Parallel by default: a 3.7x shell speedup with Nushell par-each
Most of our slow dev-loop pain isn't one slow command. It's the fan-out: check every file, render every host config, deploy to every box - done one at a time in a for loop. The fix isn't a faster command; it's running them at once. We moved our task runner off a bash/Amber baseline to Nushell, and the fan-out collapsed.
The benchmark
Workload: 24 independent vakedc check runs (our compiler's parse+typecheck on 24 files), each in its own working dir so there's no shared state. 8-core machine, Nushell 0.113.1.
| run | wall-clock |
|---|---|
| bash sequential loop | 2.25 s |
nu each (sequential) |
2.56 s |
nu par-each (parallel) |
0.69 s |
par-each is 3.7x faster than sequential nu each, and 3.3x faster than the bash loop.
Two honest notes so the number means what it looks like:
- That 0.69 s is 24 full process launches (separate Python + compiler invocations) fanned across 8 cores - not one magic call. One check is ~60 ms; 24 sequential is ~2.3 s; 24 parallel is roughly
ceil(24/8) x 60ms+ shell overhead. - The
each-vs-bash gap (2.56 vs 2.25 s) is real: Nushell's per-spawn cost is slightly heavier than bash's. The entire win is the parallelism, and it scales with cores. On a single file there is nothing to parallelize - it's ~60 ms either way. The floor is the per-task process startup, not the shell.
So the rule is simple: any "do X across the whole fleet/repo" operation drops to roughly cores-fold faster.
Why Nushell, specifically
par-each isn't just "run in background with &". It's a structured map over a list that returns a list:
par-each --keep-order(-k) forces output order to match input order, so a parallel fan-out is still deterministic and ordered - the result is identical to the sequential version, just faster.-t/--threadsbounds concurrency.- External commands compose cleanly:
do { ^cmd } | completereturns a single{ stdout, stderr, exit_code }record. Noset -o pipefaildance, no$?juggling. (Since 0.98 a non-zero external exit is an error by default; pipefail is default-on from 0.111.) - Typed custom commands catch argument- and return-type errors at parse time - CI-grade validation before anything runs.
That last part matters for cleanness as much as speed: the previous runner (compiled from Amber to bash) needed workarounds for alpha-stage parser quirks. The Nushell version has none - exit codes come from a structured record, not string-scraping.
The production form
The runner that backs the benchmark, vaked-run.nu, has three modes - all verified on 0.113.1:
# parallel-check N files, deterministic ordered output, CI exit code
def "main files" [...files: string, --no-color] {
let results = ($files | par-each --keep-order { |f|
let res = (do { ^python3 -m vakedc check $f } | complete)
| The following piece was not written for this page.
0.4294, 0.629], ["O", 0.1726, 0.0907, 0.5739]]}, "structure_after_r2scan": {"lattice_angstrom": [[10.99, 0.0, 0.0], [0.0, 10.99, 0.0], [0.0, 0.0, 31.204]], "sites_fractional": [["Si", 0.9707, 0.9816, 0.4429], ["Si", 0.2854, 0.2739, 0.4399], ["Si", 0.0472, 0.5226, 0.4521], ["Si", 0.2458, 0.7249, 0.4337], ["Si", 0.534, 0.0254, 0.4404], ["Si", 0.7335, 0.2314, 0.4411], ["Si", 0.4739, 0.4809, 0.4302], ["Si", 0.7765, 0.769, 0.4438], ["Ge", 0.1249, 0.3709, 0.4019], ["Si", 0.3861, 0.1271, 0.3982], ["Ge", 0.1242, 0.8775, 0.401], ["Si", 0.373, 0.6209, 0.3879], ["Ge", 0.628, 0.3705, 0.3959], ["Si", 0.8766, 0.1265, 0.3983], ["Ge", 0.6284, 0.8692, 0.3992], ["Si", 0.8893, 0.6227, 0.4052], ["Si", 0.9999, 0.25, 0.354], ["Ge", 0.2523, 0.0029, 0.3542], ["Si", 0.0012, 0.7487, 0.3547], ["Ge", 0.2422, 0.4929, 0.3498], ["Si", 0.5014, 0.2486, 0.351], ["Ge", 0.7505, 0.0006, 0.3524], ["Si", 0.5028, 0.7519, 0.3512], ["Ge", 0.759, 0.5055, 0.3549], ["Si", 0.1236, 0.1264, 0.3082], ["Si", 0.3764, 0.3736, 0.3082], ["Si", 0.1236, 0.6264, 0.3082], ["Si", 0.3764, 0.8736, 0.3082], ["Si", 0.6236, 0.1264, 0.3082], ["Si", 0.8764, 0.3736, 0.3082], ["Si", 0.6236, 0.6264, 0.3082], ["Si", 0.8764, 0.8736, 0.3082], ["Si", 0.9986, 0.0014, 0.2651], ["Si", 0.2514, 0.2486, 0.2651], ["Si", 0.9986, 0.5014, 0.2651], ["Si", 0.2514, 0.7486, 0.2651], ["Si", 0.4986, 0.0014, 0.2651], ["Si", 0.7514, 0.2486, 0.2651], ["Si", 0.4986, 0.5014, 0.2651], ["Si", 0.7514, 0.7486, 0.2651], ["Ge", 0.1236, 0.3736, 0.2211], ["Si", 0.3764, 0.1264, 0.2211], ["Ge", 0.1236, 0.8736, 0.2211], ["Si", 0.3764, 0.6264, 0.2211], ["Ge", 0.6236, 0.3736, 0.2211], ["Si", 0.8764, 0.1264, 0.2211], ["Ge", 0.6236, 0.8736, 0.2211], ["Si", 0.8764, 0.6264, 0.2211], ["Si", 0.9986, 0.2486, 0.1761], ["Ge", 0.2514, 0.0014, 0.1761], ["Si", 0.9986, 0.7486, 0.1761], ["Ge", 0.2514, 0.5014, 0.1761], ["Si", 0.4986, 0.2486, 0.1761], ["Ge", 0.7514, 0.0014, 0.1761], ["Si", 0.4986, 0.7486, 0.1761], ["Ge", 0.7514, 0.5014, 0.1761], ["Si", 0.1236, 0.1264, 0.1321], ["Si", 0.3764, 0.3736, 0.1321], ["Si", 0.1236, 0.6264, 0.1321], ["Si", 0.3764, 0.8736, 0.1321], ["Si", 0.6236, 0.1264, 0.1321], ["Si", 0.8764, 0.3736, 0.1321], ["Si", 0.6236, 0.6264, 0.1321], ["Si", 0.8764, 0.8736, 0.1321], ["Si", 0.0001, 0.9973, 0.0877], ["Si", 0.2472, 0.256, 0.0891], ["Si", 0.9945, 0.5032, 0.0875], ["Si", 0.2505, 0.7525, 0.0873], ["Si", 0.4959, 0.9991, 0.0906], ["Si", 0.7544, 0.2511, 0.0885], ["Si", 0.4951, 0.5024, 0.0884], ["Si", 0.7478, 0.7496, 0.087], ["Ge", 0.1164, 0.374, 0.042], ["Si", 0.3728, 0.1273, 0.0492], ["Ge", 0.1114, 0.8606, 0.0404], ["Si", 0.3777, 0.6311, 0.0424], ["Ge", 0.6224, 0.3747, 0.0457], ["Si", 0.8768, 0.1249, 0.0439], ["Ge", 0.6015, 0.8632, 0.0443], ["Si", 0.8782, 0.6314, 0.041], ["Si", 0.0222, 0.2213, 0.9994], ["Ge", 0.2361, 0.0157, 0.0041], ["Si", 0.9954, 0.7338, 0.9843], ["Ge", 0.2177, 0.5354, 0.9997], ["Si", 0.5144, 0.2271, 0.0074], ["Ge", 0.7174, 0.016, 0.0066], ["Si", 0.5025, 0.727, 0.9878], ["Ge", 0.7308, 0.5133, 0.997], ["O", 0.465, 0.5801, 0.7366], ["O", 0.9508, 0.8185, 0.6829], ["Ta", 0.3313, 0.0599, 0.6143], ["O", 0.7612, 0.1739, 0.9213], ["O", 0.054, 0.5721, 0.7887], ["O", 0.7819, 0.2952, 0.4872], ["O", 0.2464, 0.9805, 0.5011], ["O", 0.8475, 0.3239, 0.6692], ["O", 0.969, 0.5147, 0.6894], ["Ta", 0.4562, 0.2732, 0.769], ["O", 0.7663, 0.277, 0.852], ["O", 0.8256, 0.6213, 0.735], ["O", 0.2471, 0.7677, 0.5497], ["Ta", 0.4075, 0.8929, 0.9122], ["O", 0.2338, 0.2246, 0.4863], ["O", 0.7883, 0.2235, 0.585], ["Ta", 0.8559, 0.3247, 0.9111], ["O", 0.4455, 0.9792, 0.6517], ["Ta", 0.3817, 0.8693, 0.5187], ["O", 0.1311, 0.0533, 0.895], ["O", 0.0272, 0.0184, 0.7214], ["Ta", 0.4592, 0.8174, 0.6755], ["O", 0.4868, 0.9692, 0.4854], ["O", 0.6528, 0.0894, 0.8246], ["O", 0.9994, 0.731, 0.8803], ["O", 0.6683, 0.6604, 0.8902], ["O", 0.3734, 0.7238, 0.9548], ["O", 0.3795, 0.3846, 0.4532], ["O", 0.0583, 0.254, 0.5489], ["Ta", 0.4386, 0.3761, 0.5762], ["O", 0.5697, 0.669, 0.8067], ["O", 0.2912, 0.4952, 0.9476], ["O", 0.9613, 0.1025, 0.636], ["O", 0.8434, 0.6382, 0.8235], ["Ta", 0.6341, 0.144, 0.8825], ["O", 0.9075, 0.4097, 0.5774], ["O", 0.8711, 0.8787, 0.4572], ["Ta", 0.1419, 0.2021, 0.8611], ["O", 0.1703, 0.4208, 0.7277], ["O", 0.3654, 0.41, 0.7885], ["Ta", 0.3357, 0.0216, 0.8026], ["O", 0.1295, 0.129, 0.9843], ["O", 0.9294, 0.4676, 0.8816], ["O", 0.2244, 0.8077, 0.9005], ["Ta", 0.0426, 0.9744, 0.6638], ["O", 0.627, 0.6385, 0.9769], ["O", 0.6622, 0.4678, 0.694], ["O", 0.5136, 0.7628, 0.5386], ["O", 0.9991, 0.8105, 0.766], ["O", 0.3248, 0.976, 0.9559], ["O", 0.9613, 0.2888, 0.958], ["Ta", 0.5943, 0.6235, 0.519], ["Ta", 0.9796, 0.6974, 0.7222], ["Ta", 0.188, 0.7377, 0.6029], ["Ta", 0.7761, 0.2084, 0.7939], ["O", 0.424, 0.7454, 0.8754], ["Ta", 0.3936, 0.362, 0.9159], ["O", 0.636, 0.1267, 0.4553], ["O", 0.7184, 0.7158, 0.4881], ["O", 0.1068, 0.6347, 0.9731], ["Ta", 0.3112, 0.6345, 0.9019], ["O", 0.6057, 0.1267, 0.9866], ["O", 0.261, 0.4003, 0.563], ["Ta", 0.0422, 0.9768, 0.784], ["O", 0.3951, 0.966, 0.5701], ["O", 0.5413, 0.5603, 0.4674], ["O", 0.8376, 0.3493, 0.7611], ["Ta", 0.7489, 0.3461, 0.5438], ["O", 0.7119, 0.8658, 0.7935], ["O", 0.009, 0.9281, 0.8403], ["O", 0.8675, 0.7016, 0.9541], ["O", 0.0106, 0.0505, 0.488], ["Ta", 0.4886, 0.494, 0.6838], ["Ta", 0.6124, 0.9718, 0.763], ["Ta", 0.2034, 0.4696, 0.7847], ["O", 0.9161, 0.1126, 0.7935], ["O", 0.7624, 0.8586, 0.8783], ["Ta", 0.4263, 0.7054, 0.7756], ["O", 0.7623, 0.4302, 0.9472], ["O", 0.3668, 0.7907, 0.7233], ["O", 0.5232, 0.6642, 0.6607], ["O", 0.7119, 0.1038, 0.7469], ["O", 0.2873, 0.6333, 0.7954], ["Ta", 0.1486, 0.1067, 0.519], ["O", 0.3602, 0.1924, 0.8163], ["O", 0.022, 0.8615, 0.9533], ["O", 0.1488, 0.6297, 0.4549], ["O", 0.5535, 0.83, 0.9485], ["O", 0.4437, 0.3072, 0.9702], ["O", 0.314, 0.4992, 0.6635], ["O", 0.4598, 0.0895, 0.7573], ["O", 0.1379, 0.6567, 0.6938], ["O", 0.6094, 0.3032, 0.7853], ["O", 0.143, 0.354, 0.822], ["Ta", 0.0757, 0.8882, 0.8969], ["O", 0.3392, 0.7697, 0.4704], ["Ta", 0.9229, 0.2684, 0.6216], ["O", 0.9903, 0.2406, 0.8772], ["O", 0.074, 0.8556, 0.6153], ["Ta", 0.71, 0.73, 0.8368], ["O", 0.5809, 0.3084, 0.5476], ["O", 0.3891, 0.2151, 0.6033], ["O", 0.08, 0.358, 0.6302], ["O", 0.317, 0.777, 0.6369], ["O", 0.2125, 0.9252, 0.7757], ["Ta", 0.09, 0.4172, 0.5603], ["Ta", 0.1459, 0.4943, 0.6707], ["O", 0.714, 0.5158, 0.544], ["O", 0.1229, 0.573, 0.606], ["O", 0.3448, 0.9755, 0.8594], ["Ta", 0.729, 0.7834, 0.9319], ["O", 0.5218, 0.2716, 0.8885], ["O", 0.2037, 0.0262, 0.6589], ["O", 0.1751, 0.578, 0.869], ["O", 0.4696, 0.5237, 0.5476], ["O", 0.5402, 0.0131, 0.9006], ["O", 0.4611, 0.8867, 0.7914], ["O", 0.5916, 0.8807, 0.7128], ["O", 0.4181, 0.5052, 0.883], ["O", 0.4519, 0.3384, 0.7119], ["Ta", 0.0012, 0.5896, 0.8494], ["O", 0.2592, 0.2751, 0.8993], ["Ta", 0.8186, 0.4547, 0.7146], ["O", 0.7677, 0.9317, 0.9612], ["O", 0.1559, 0.1061, 0.8095], ["O", 0.0471, 0.4792, 0.5042], ["O", 0.5115, 0.4244, 0.6256], ["O", 0.1866, 0.0737, 0.5766]]}, "definitions": "The barrier for holes is the channel's valence edge less the insulator's, and that for electrons is the insulator's conduction edge less the channel's. By our own rule, the glass's valence edge passes over one filled level for every 20 anions, which in oxides usually puts it 0.2 to 0.7 eV under the highest, and with nitrogen can put it further. Its conduction edge passes over up to as many empty levels that are spread over fewer than ten atoms.", "run_times": ["r²SCAN and HSE06 on the channel's crystal in our DFT code (8 atoms): 120 s on 16 vCPUs (Intel Xeon).", "melt, quench and vibrations of the glass with PET-MAD, 6 runs (98 atoms): 900 to 1,981 s each on 4 vCPUs (AMD EPYC, Intel Xeon).", "r²SCAN relaxation of the glass in our DFT code, 6 runs (98 atoms): 135 to 507 s each on 16 vCPUs (AMD EPYC, Intel Xeon).", "levels of the glass in our DFT code, once with HSE06 and twice with dielectric-dependent PBE0, 6 runs (98 atoms): 205 to 414 s each on 16 vCPUs (AMD EPYC).", "melt and quench of the insulator on the channel with PET-MAD, 10 runs (216 atoms): 1,011 to 1,139 s each on 16 vCPUs (AMD EPYC).", "r²SCAN relaxation of the stack in our DFT code, 10 runs (216 atoms): 142 to 474 s each on 16 vCPUs (AMD EPYC, Intel Xeon)."]}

{ file: $f, ok: ($res.exit_code == 0) }
})
$results | each { |r| print $"(if $r.ok {'✓'} else {'✗'}) ($r.file)" } | ignore
let bad = ($results | where not ok | length)
if $bad > 0 { exit 1 }
}
all runs parse → check → lower with BuildKit-style step output (=> [1/3], ✓, per-step timings, [+] DONE); --no-color / NO_COLOR are honoured; everything returns a real exit code for CI.
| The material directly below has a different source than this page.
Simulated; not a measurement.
{"series": "AlF2I* → AlFI* + F*, on the clean faces of conductors", "what_changes": "the face", "about": "These values are gathered from the members' own records, and the series may have further members that aren't given here. A pair of members is compared in the methods that have both. The methods disagree on it if two put it in opposite orders, each by more than any stated margin, and it's otherwise too close to tell if one is within that margin. Signs are counted likewise. A percentage is null where the mean size is within the margin. Agreement between methods doesn't show that they're right.", "quantities": [{"quantity": "the reaction's energy, in eV", "methods_and_checks": ["Plane-wave PAW DFT. rev-vdW-DF2 made the structures and vibrations, from starts that learned potentials proposed, and r²SCAN+rVV10, optB88-vdW and RPBE are single points on those structures. optB88-vdW is close kin to rev-vdW-DF2, so their agreement shows little, and RPBE has no dispersion, so it binds large fragments too weakly. A star marks what is adsorbed. Each fragment is alone in its cell on a clean face, where a film that grows is crowded and rough. Energies are electronic, with no zero-point energy unless they say so. Against 9 binding energies of H, O and small molecules on Ru, Rh and Ir, derived from measurements, the mean absolute error was 0.33 eV (29% of the mean size) in rev-vdW-DF2, 0.49 (43%) in r²SCAN+rVV10, 0.33 (29%) in optB88-vdW and 0.29 (25%) in RPBE. In rev-vdW-DF2, all of them were too strong. RPBE's error is mostly that of NH₃ and two alkanes, which it binds too weakly or not at all. In rev-vdW-DF2, 7 differences between them of over 0.2 eV (0.61 on average) were 25% off, and 100% had the right sign. So rev-vdW-DF2 missed our pass mark (0.2 eV and 25%, with differences under 50% off and 85% right in sign). Trends between faces are barely tested. No measured case had a halogen, a precursor or a large ligand, or was on Mo or a compound. In all 26 whole reactions that were checked against tabulated enthalpies (of metal halides, carbonyls and RuO₄), all four methods put the way from the gaseous precursor to the film too far uphill, by a mean 1.6 to 1.9 eV a molecule (47% to 57% of the mean size). Their spread doesn't show this error, and how it's shared among the steps is unknown."], "members": [{"member": "Al₃Ta(110)", "rev-vdW-DF2": 0.77, "r²SCAN+rVV10": 0.88, "optB88-vdW": 0.79, "RPBE": 0.69}, {"member": "Al₃Ti(110)", "rev-vdW-DF2": 0.48, "r²SCAN+rVV10": 0.54, "optB88-vdW": 0.5, "RPBE": 0.42}, {"member": "CoAl(110)", "note": "AlF2I* has a pose 1.02 eV lower in rev-vdW-DF2 that counts as broken, though its Al–I distance is only 3.45 Å, so its energy depends on where a bond is taken to end. ", "rev-vdW-DF2": -0.37, "r²SCAN+rVV10": -0.61, "optB88-vdW": -0.19, "RPBE": -0.12}, {"member": "IrAl(110)", "note": "AlF2I* has a pose 0.24 eV lower in rev-vdW-DF2 that counts as broken, though its Al–I distance is only 3.50 Å, so its energy depends on where a bond is taken to end.", "rev-vdW-DF2": 0.95, "r²SCAN+rVV10": 1.09, "optB88-vdW": 0.93, "RPBE": 0.83}, {"member": "NiAl(110)", "rev-vdW-DF2": 0.8, "r²SCAN+rVV10": 0.99, "optB88-vdW": 0.68, "RPBE": 0.53}, {"member": "RhAl(110)", "note": "AlF2I* has a pose 0.78 eV lower in rev-vdW-DF2 that counts as broken, though its Al–I distance is only 3.48 Å, so its energy depends on where a bond is taken to end. AlFI* has a pose 0.37 eV lower in rev-vdW-DF2 that counts as broken, though its Al–I distance is only 3.50 Å, so its energy depends on where a bond is taken to end.", "rev-vdW-DF2": 0.38, "r²SCAN+rVV10": 0.42, "optB88-vdW": 0.46, "RPBE": 0.4}, {"member": "γ-TiAl(110)", "rev-vdW-DF2": 0.41, "r²SCAN+rVV10": 0.51, "optB88-vdW": 0.44, "RPBE": 0.42}], "agreement": {"margin": 0.05, "all methods but RPBE": {"on_each_member's_sign": {"agree": 7, "disagree": 0}, "on_each_pair's_order": {"agree": 17, "disagree": 1, "too_close_to_tell": 3}}, "all methods": {"on_each_member's_sign": {"agree": 7, "disagree": 0}, "on_each_pair's_order": {"agree": 17, "disagree": 1, "too_close_to_tell": 3}}, "r²SCAN+rVV10 against rev-vdW-DF2": {"on_each_member's_sign": {"agree": 7, "disagree": 0}, "on_each_pair's_order": {"agree": 18, "disagree": 0, "too_close_to_tell": 3}, "mean_difference": 0.0571, "mean_absolute_difference_as_percent_of_the_mean_size": 21.2, "mean_absolute_difference_in_changes_between_members_as_percent_of_their_mean_size": 29.8}, "optB88-vdW against rev-vdW-DF2": {"on_each_member's_sign": {"agree": 7, "disagree": 0}, "on_each_pair's_order": {"agree": 18, "disagree": 0, "too_close_to_tell": 3}, "mean_difference": 0.0271, "mean_absolute_difference_as_percent_of_the_mean_size": 11.3, "mean_absolute_difference_in_changes_between_members_as_percent_of_their_mean_size": 21.5}, "RPBE against rev-vdW-DF2": {"on_each_member's_sign": {"agree": 7, "disagree": 0}, "on_each_pair's_order": {"agree": 17, "disagree": 0, "too_close_to_tell": 4}, "mean_difference": -0.0357, "mean_absolute_difference_as_percent_of_the_mean_size": 19.5, "mean_absolute_difference_in_changes_between_members_as_percent_of_their_mean_size": 37.4}}}, {"quantity": "the barrier, as the rise from the reactants to the highest of them, the top and the products, in eV", "methods_and_checks": ["Plane-wave PAW DFT. rev-vdW-DF2 made the structures and vibrations, from starts that learned potentials proposed, and r²SCAN+rVV10, optB88-vdW and RPBE are single points on those structures. optB88-vdW is close kin to rev-vdW-DF2, so their agreement shows little, and RPBE has no dispersion, so it binds large fragments too weakly. A star marks what is adsorbed. Each fragment is alone in its cell on a clean face, where a film that grows is crowded and rough. Energies are electronic, with no zero-point energy unless they say so. Against 15 barriers of small molecules on Ru, Rh, Ir and NiAl, derived from measurements (three are those of functionals that match molecular beams, one of them RPBE), the mean absolute error was 0.41 eV (46% of the mean size) in rev-vdW-DF2, 0.50 (55%) in r²SCAN+rVV10, 0.35 (39%) in optB88-vdW and 0.16 (18%) in RPBE. On average rev-vdW-DF2 put the 7 from the gas 0.56 eV (77%) too low, the 5 splittings on the surface 0.29 eV (31%) too low and the 3 recombinations 0.28 eV (22%) too high. In rev-vdW-DF2, 29 differences between them of over 0.2 eV (0.87 on average) were 58% off, and 86% had the right sign. So rev-vdW-DF2 missed our pass mark (0.2 eV and 25%, with differences under 50% off and 85% right in sign). RPBE met it. Trends between faces are barely tested. No measured case had a halogen, a precursor or a large ligand, or was on Mo or a silicide. In all 26 whole reactions that were checked against tabulated enthalpies (of metal halides, carbonyls and RuO₄), all four methods put the way from the gaseous precursor to the film too far uphill, by a mean 1.6 to 1.9 eV a molecule (47% to 57% of the mean size). Their spread doesn't show this error, and how it's shared among the steps is unknown."], "members": [{"member": "Al₃Ta(110)", "rev-vdW-DF2": 0.77, "r²SCAN+rVV10": 0.88, "optB88-vdW": 0.79, "RPBE": 0.72}, {"member": "Al₃Ti(110)", "rev-vdW-DF2": 0.63, "r²SCAN+rVV10": 0.73, "optB88-vdW": 0.64, "RPBE": 0.57}, {"member": "CoAl(110)", "note": "AlF2I* has a pose 1.02 eV lower in rev-vdW-DF2 that counts as broken, though its Al–I distance is only 3.45 Å, so its energy depends on where a bond is taken to end. ", "rev-vdW-DF2": 0.62, "r²SCAN+rVV10": 0.52, "optB88-vdW": 0.64, "RPBE": 0.65}, {"member": "IrAl(110)", "note": "AlF2I* has a pose 0.24 eV lower in rev-vdW-DF2 that counts as broken, though its Al–I distance is only 3.50 Å, so its energy depends on where a bond is taken to end.", "rev-vdW-DF2": 1.12, "r²SCAN+rVV10": 1.26, "optB88-vdW": 1.01, "RPBE": 0.95}, {"member": "NiAl(110)", "rev-vdW-DF2": 0.8, "r²SCAN+rVV10": 0.99, "optB88-vdW": 0.68, "RPBE": 0.57}, {"member": "RhAl(110)", "note": "AlF2I* has a pose 0.78 eV lower in rev-vdW-DF2 that counts as broken, though its Al–I distance is only 3.48 Å, so its energy depends on where a bond is taken to end. AlFI* has a pose 0.37 eV lower in rev-vdW-DF2 that counts as broken, though its Al–I distance is only 3.50 Å, so its energy depends on where a bond is taken to end.", "rev-vdW-DF2": 0.6, "r²SCAN+rVV10": 0.67, "optB88-vdW": 0.61, "RPBE": 0.57}, {"member": "γ-TiAl(110)", "rev-vdW-DF2": 0.64, "r²SCAN+rVV10": 0.77, "optB88-vdW": 0.66, "RPBE": 0.59}], "agreement": {"margin": 0.05, "all methods but RPBE": {"on_each_member's_sign": {"agree": 7, "disagree": 0}, "on_each_pair's_order": {"agree": 11, "disagree": 1, "too_close_to_tell": 9}}, "all methods": {"on_each_member's_sign": {"agree": 7, "disagree": 0}, "on_each_pair's_order": {"agree": 10, "disagree": 5, "too_close_to_tell": 6}}, "r²SCAN+rVV10 against rev-vdW-DF2": {"on_each_member's_sign": {"agree": 7, "disagree": 0}, "on_each_pair's_order": {"agree": 14, "disagree": 0, "too_close_to_tell": 7}, "mean_difference": 0.0914, "mean_absolute_difference_as_percent_of_the_mean_size": 16.2, "mean_absolute_difference_in_changes_between_members_as_percent_of_their_mean_size": 50.5}, "optB88-vdW against rev-vdW-DF2": {"on_each_member's_sign": {"agree": 7, "disagree": 0}, "on_each_pair's_order": {"agree": 11, "disagree": 0, "too_close_to_tell": 10}, "mean_difference": -0.0214, "mean_absolute_difference_as_percent_of_the_mean_size": 6.0, "mean_absolute_difference_in_changes_between_members_as_percent_of_their_mean_size": 33.5}, "RPBE against rev-vdW-DF2": {"on_each_member's_sign": {"agree": 7, "disagree": 0}, "on_each_pair's_order": {"agree": 10, "disagree": 1, "too_close_to_tell": 10}, "mean_difference": -0.08, "mean_absolute_difference_as_percent_of_the_mean_size": 12.0, "mean_absolute_difference_in_changes_between_members_as_percent_of_their_mean_size": 51.9}}}]}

The honest part: the shell is not your reproducibility
A shell's purity ends the moment it shells out. par-each is deterministic in ordering, but ^git, ^nix, ^systemctl are governed by the filesystem, the clock, and the network - not by Nushell. The reproducibility guarantee comes from Nix: pinning every input and sandboxing the build, around the commands the shell runs.
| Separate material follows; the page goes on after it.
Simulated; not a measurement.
{"formula": "Cu2SnTe3", "space_group": "Cc", "property": "electric field gradients and quadrupole couplings", "method": {"name": "r²SCAN+rVV10", "program": "dft", "known_error": "In our tests on 74 crystals, 83 quadrupole couplings of various elements lay typically 10% from the measured ones, and within 25% four times in five, though small ones can be far off."}, "notes": ["The gradients are for atoms at rest. Vzz is the tensor's principal value of largest size. A coupling is the size of eQVzz/h, for the isotope's tabulated quadrupole moment Q (Stone, IAEA, INDC(NDS)-0833, 2021). A site's number counts its element's sites in the structure's order.", "Spin–orbit coupling is left out, which can move the gradients at and beside Sn and Te. In our tests it moved some heavy elements' by next to nothing, and Bi's in Bi₂Se₃ by over half.", "The remaining notes are on the crystal's structure and ground state.", "r²SCAN+rVV10 puts Cu's and Ag's filled d levels too high, so such a compound's gap is typically 0.6 to 1.1 eV too narrow, and can close."], "caution": "Some of these results are doubtful; see the notes after them.", "values": {"sites": {"Cu1": {"Vzz_1e21_V_per_m2": 2.84, "asymmetry": 0.1, "Vzz_axis": "towards a neighbouring Te", "isotope": "63Cu", "quadrupole_coupling_size_MHz": 15.1, "highest_NQR_line_MHz": 7.56}, "Cu2": {"Vzz_1e21_V_per_m2": 1.84, "asymmetry": 0.5, "Vzz_axis": "at 83° to its shortest bond (to Te)", "isotope": "63Cu", "quadrupole_coupling_size_MHz": 9.78, "highest_NQR_line_MHz": 5.09}, "Sn": {"Vzz_1e21_V_per_m2": -7.95, "asymmetry": 0.76}, "Te1": {"Vzz_1e21_V_per_m2": -36.6, "asymmetry": 0.44}, "Te2": {"Vzz_1e21_V_per_m2": 46.1, "asymmetry": 0.07}, "Te3": {"Vzz_1e21_V_per_m2": 45.1, "asymmetry": 0.05}}}, "structure": {"cell": {"a": 7.46, "b": 12.897, "c": 7.471, "beta": 109.52}, "sites": [["Cu", "4a", 0, 0.0826, 0], ["Cu", "4a", 0.0153, 0.2475, 0.5025], ["Sn", "4a", 0.0205, 0.4102, 0.0179], ["Te", "4a", 0.3659, 0.0961, 0.1131], ["Te", "4a", 0.3764, 0.2636, 0.6412], ["Te", "4a", 0.415, 0.4162, 0.1385]], "relaxed_in": "r²SCAN+rVV10", "starting_structure": "a calculated one from the Materials Project"}, "ground_state": {"method": "r²SCAN+rVV10", "program": "dft", "energy_above_hull_meV_per_atom": 19, "magnetic_order": "none"}, "notes_on_the_results": {"notes": ["By Löwdin's projections, Cu1's d orbitals hold 9.82 electrons, and dxy + dx²−y² − (dxz + dyz)/2 − dz² is +0.02, with z along the axis of Vzz; Cu2's d orbitals hold 9.82 electrons, and dxy + dx²−y² − (dxz + dyz)/2 − dz² is +0.01, with z along the axis of Vzz. These counts move charge from anions to cations, so they compare only between sites with like neighbours, and to about 0.03 electron. A positive imbalance makes Vzz more positive, but uneven p orbitals, which aren't counted, often outweigh it.", "At Sn, Te1, Te2 and Te3, a coarser mesh of k-points may change the gradient by up to a quarter, or by 0.04 × 10²¹ V/m² where it is small."]}, "run_times": {"this_property": ["r²SCAN+rVV10 single point with electric field gradients, 2 runs (12 atoms): 39 s (256 k-points) and 68 s (576 k-points) on 16 vCPUs (AMD EPYC).", "r²SCAN+rVV10 single point (12 atoms, 256 k-points): 55 s on 16 vCPUs (AMD EPYC).", "Together these used 43 vCPU-minutes."]}}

Which is also why we pin the exact Nushell version (0.113.1) in the flake. Nushell is pre-1.0 and ships breaking changes on a ~4-6 week minor cadence (let-in-pipeline arrived in 0.110, pipefail flipped to default-on in 0.111). An unpinned shell is an unpinned dependency; the flake lock makes a future release unable to silently change our automation.
Takeaways
- The speedup lives in fan-out, and it's linear in cores. Reach for
par-each --keep-orderwhenever you're looping over files/hosts/configs. - Nushell buys cleanness too: structured
completeexit codes and parse-time type checks beat the bash/Amber error-handling tax. - Pin the shell, sandbox with Nix. The shell gives you parallelism and ergonomics; Nix gives you reproducibility. Don't conflate the two.